As Interest Rates Rise, the NJ Real Estate Market’s New Twist
Interest rates have already been raised several times this year by the Federal Reserve but what’s expected to be another big hike on Wednesday will push the cost of getting a home mortgage in New Jersey even higher.
As a result, Jeff Otteau, the founder of the Otteau Group Real Estate Valuation and Consulting Co. in Matawan, and managing broker at Hudson Atlantic Realty, said the housing market in New Jersey continues to unravel.
He said over the past two years, home prices in the Garden State have increased about 35% while interest rates have increased 4.5%, making homeownership 75% more expensive — "and that’s just too much.”
The script has flipped
Otteau said more and more homes are sitting unsold on the market and sellers are no longer calling the shots.

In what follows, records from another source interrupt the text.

First-principles data

* Cs5AgBr4 [I4/mmm, #139], K atom occupying a Cs lattice site (K_Cs) (next to 6 Br), 10% K doping: hybrid DFT (HSE06) computed widest gap near the Fermi level 1.997 eV, computed gap between filled and empty levels 1.997 eV
* TaNbV2O10 [P1, #1]: hybrid DFT (HSE06) computed widest gap near the Fermi level 3.344 eV, computed gap between filled and empty levels 3.344 eV
* Hf3N4 [C2/m], Zr substituting for Hf (site 2 of 2), 1 in 12: TPSSh computed widest gap near the Fermi level 1.633 eV, computed gap between filled and empty levels 1.633 eV [lab value: undoped Hf3N4 (I-43d): band gap = 2.05 eV (soft X-ray absorption and emission spectroscopy)]
* SiTe [Cmc21]: DD-RSH-CAM computed widest gap near the Fermi level 1.045 eV, computed gap between filled and empty levels 1.045 eV [lab value: SiTe (amorphous): optical gap = 1.24 eV (mobility edge to mobility edge transition, pump-probe reflectivity)]
* Sc3In2GaN6 [P-3m1, #164], neutral N vacancy (V_N) (next to 6 Sc), supercell of 36 atoms: hybrid DFT (HSE06) (remark: doubtful) computed widest gap near the Fermi level 0.820 eV
* YAgTe2O8 [I-4, #82]: DFT (r2SCAN) computed widest gap near the Fermi level 0.903 eV, computed gap between filled and empty levels 0.903 eV
* Ga4AlSb5 [I-4], neutral Al-on-Sb antisite (next to 4 Ga), 30-atom cell: hybrid DFT (HSE06) computed widest gap near the Fermi level 0.892 eV, computed gap between filled and empty levels 0.000 eV [lab value: Al0.2Ga0.8Sb (alloy, F-43m): band gap = 0.94 eV (300 K, cast ingot, p-type 8.6e17 to 2.8e18 cm-3, optical)]
* MgZnO2 [P4/nmm, #129], Cu atom occupying a Zn lattice site (Cu_Zn), sublattice concentration 1/8: hybrid DFT (HSE06) (remark: doubtful) computed widest gap near the Fermi level 3.164 eV [lab value: Mg0.5Zn0.5O (alloy): band gap = 4.5 eV (film)]
* stibnite Sb2S3 [Pnma], Ni substituting for Sb (5-fold site), 1 in 16: DD-r2SCANH computed widest gap near the Fermi level 0.601 eV, computed gap between filled and empty levels 0.601 eV, net spin moment of the cell 1 μB, largest spin moment on one atom 0.802 μB [lab value: undoped Sb2S3 (orthorhombic, Pnma): band gap = 1.72 eV (298 K, direct)]
* BiTeO4 [P1, #1], As atom occupying a Bi lattice site (As_Bi) (site 3 of 3), sublattice concentration 1/8: hybrid DFT (HSE06) computed widest gap near the Fermi level 3.646 eV, computed gap between filled and empty levels 3.646 eV
* PtGeTe [P2_13, #198]: HSE12s computed widest gap near the Fermi level 0.427 eV, computed gap between filled and empty levels 0.427 eV
* In3GaSe3S [R3m, #160], neutral Se vacancy (V_Se) (site 1 of 3), supercell of 32 atoms: r2SCANh computed widest gap near the Fermi level 1.003 eV, computed gap between filled and empty levels 1.003 eV
* Pb3Ga3Ge2SbO14 [P321, #150]: r2SCAN+rVV10 computed widest gap near the Fermi level 3.016 eV, computed gap between filled and empty levels 3.016 eV
* Sb2Se2Te [R-3m]: SOGGA computed widest gap near the Fermi level 0.388 eV, computed gap between filled and empty levels 0.388 eV
* Mo2SeTe3 [P1, #1], P atom occupying a Se lattice site (P_Se) (site 1 of 2), sublattice concentration 1/4: r2SCAN+rVV10 computed widest gap near the Fermi level 0.251 eV, computed gap between filled and empty levels 0.000 eV
* Ag3AsS4 [Pmn2_1, #31]: SCAN computed widest gap near the Fermi level 0.860 eV, computed gap between filled and empty levels 0.740 eV
* Ga4BAs3Sb2 [Cm, #8], Ge atom occupying a Sb lattice site (Ge_Sb) (next to 2 B and 2 Ga), sublattice concentration 1/10: SCAN+rVV10 computed widest gap near the Fermi level 0.387 eV, computed gap between filled and empty levels 0.000 eV
* MgNiP2O7 [C2, #5], neutral O vacancy (V_O) (site 3 of 4), supercell of 33 atoms: DFT (r2SCAN) computed widest gap near the Fermi level 2.079 eV
* RhTeBr, O atom occupying a Br lattice site (O_Br) in a sheet, sublattice concentration 1/12: DFT (PBEsol) (remark: doubtful) computed widest gap near the Fermi level 0.546 eV
* ScF3 [Pm-3m]: DFT-LDA computed widest gap near the Fermi level 6.033 eV, computed gap between filled and empty levels 6.033 eV
* Cd2Zn2SeTe3 [P-4m2, #115], Br atom occupying a Te lattice site (Br_Te) (next to 4 Cd), sublattice concentration 1/12: hybrid DFT (HSE06) computed widest gap near the Fermi level 1.391 eV, computed gap between filled and empty levels 0.000 eV
* tetragonal CsAgCl2: hybrid DFT (HSE06) computed widest gap near the Fermi level 3.570 eV, computed gap between filled and empty levels 3.570 eV [lab value: CsAgCl2 (Cmcm): optical gap = 4.38 eV (powder, indirect, microcrystals grown with NaCl additive (Na/Ag = 0.5), Tauc plot)]
* Al7As4Sb3 [Cm, #8], neutral Sb antisite on the As site (Sb_As) (site 1 of 4), supercell of 28 atoms: hybrid DFT (HSE06) computed widest gap near the Fermi level 1.424 eV, computed gap between filled and empty levels 1.424 eV [lab value: Al7As4Sb3 (alloy, F-43m): band gap = 1.64 eV (film, photocurrent spectrum)]
* CdZn3Sn2O8 [R-3m, #166]: HSEsol computed widest gap near the Fermi level 1.900 eV, computed gap between filled and empty levels 1.900 eV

“That script has now flipped to the point that we are transitioning into a buyer’s market, where the buyer has more control over negotiations and is likely to offer less than asking price in order to secure a home," he said.
He said for the rest of this year into the first part of 2023 we can expect to see interest rates go even higher.
“We’ve gone from August of last year with a 2.7% 30-year fixed rate mortgage to more than 7% today, we’ll see very sluggish home sales,” he predicted.
Otteau said it’s likely as interest rates keep climbing home prices will actually begin to decline, but “we’re not expecting it to be a large drop in home prices, we are calling for about a 10% drop in the value of homes in New Jersey over the next couple of years.”
What will happen to rents?
He said in the short term, “the weakness in home sales will translate into strengthening for the apartment market because people need to live somewhere.”
He said many 30-something couples hoping to move out of their apartments and become homeowners have had to put those plans on hold because of high-interest rates.
"In the short term, it is beneficial to apartments because it keeps the demand high.”
He said while it has become more difficult to afford a home in the Garden State, the shifting playing field is actually giving those looking to buy a house some advantages.
“They will have more selection to choose from because there are more homes now on the market,” he said. “They’ll have more leverage in terms of negotiating the purchase price.”
Otteau said that “once this all settles out, which typically occurs pretty quickly, within 18 months, there’s an opportunity to refinance at a lower interest rate.”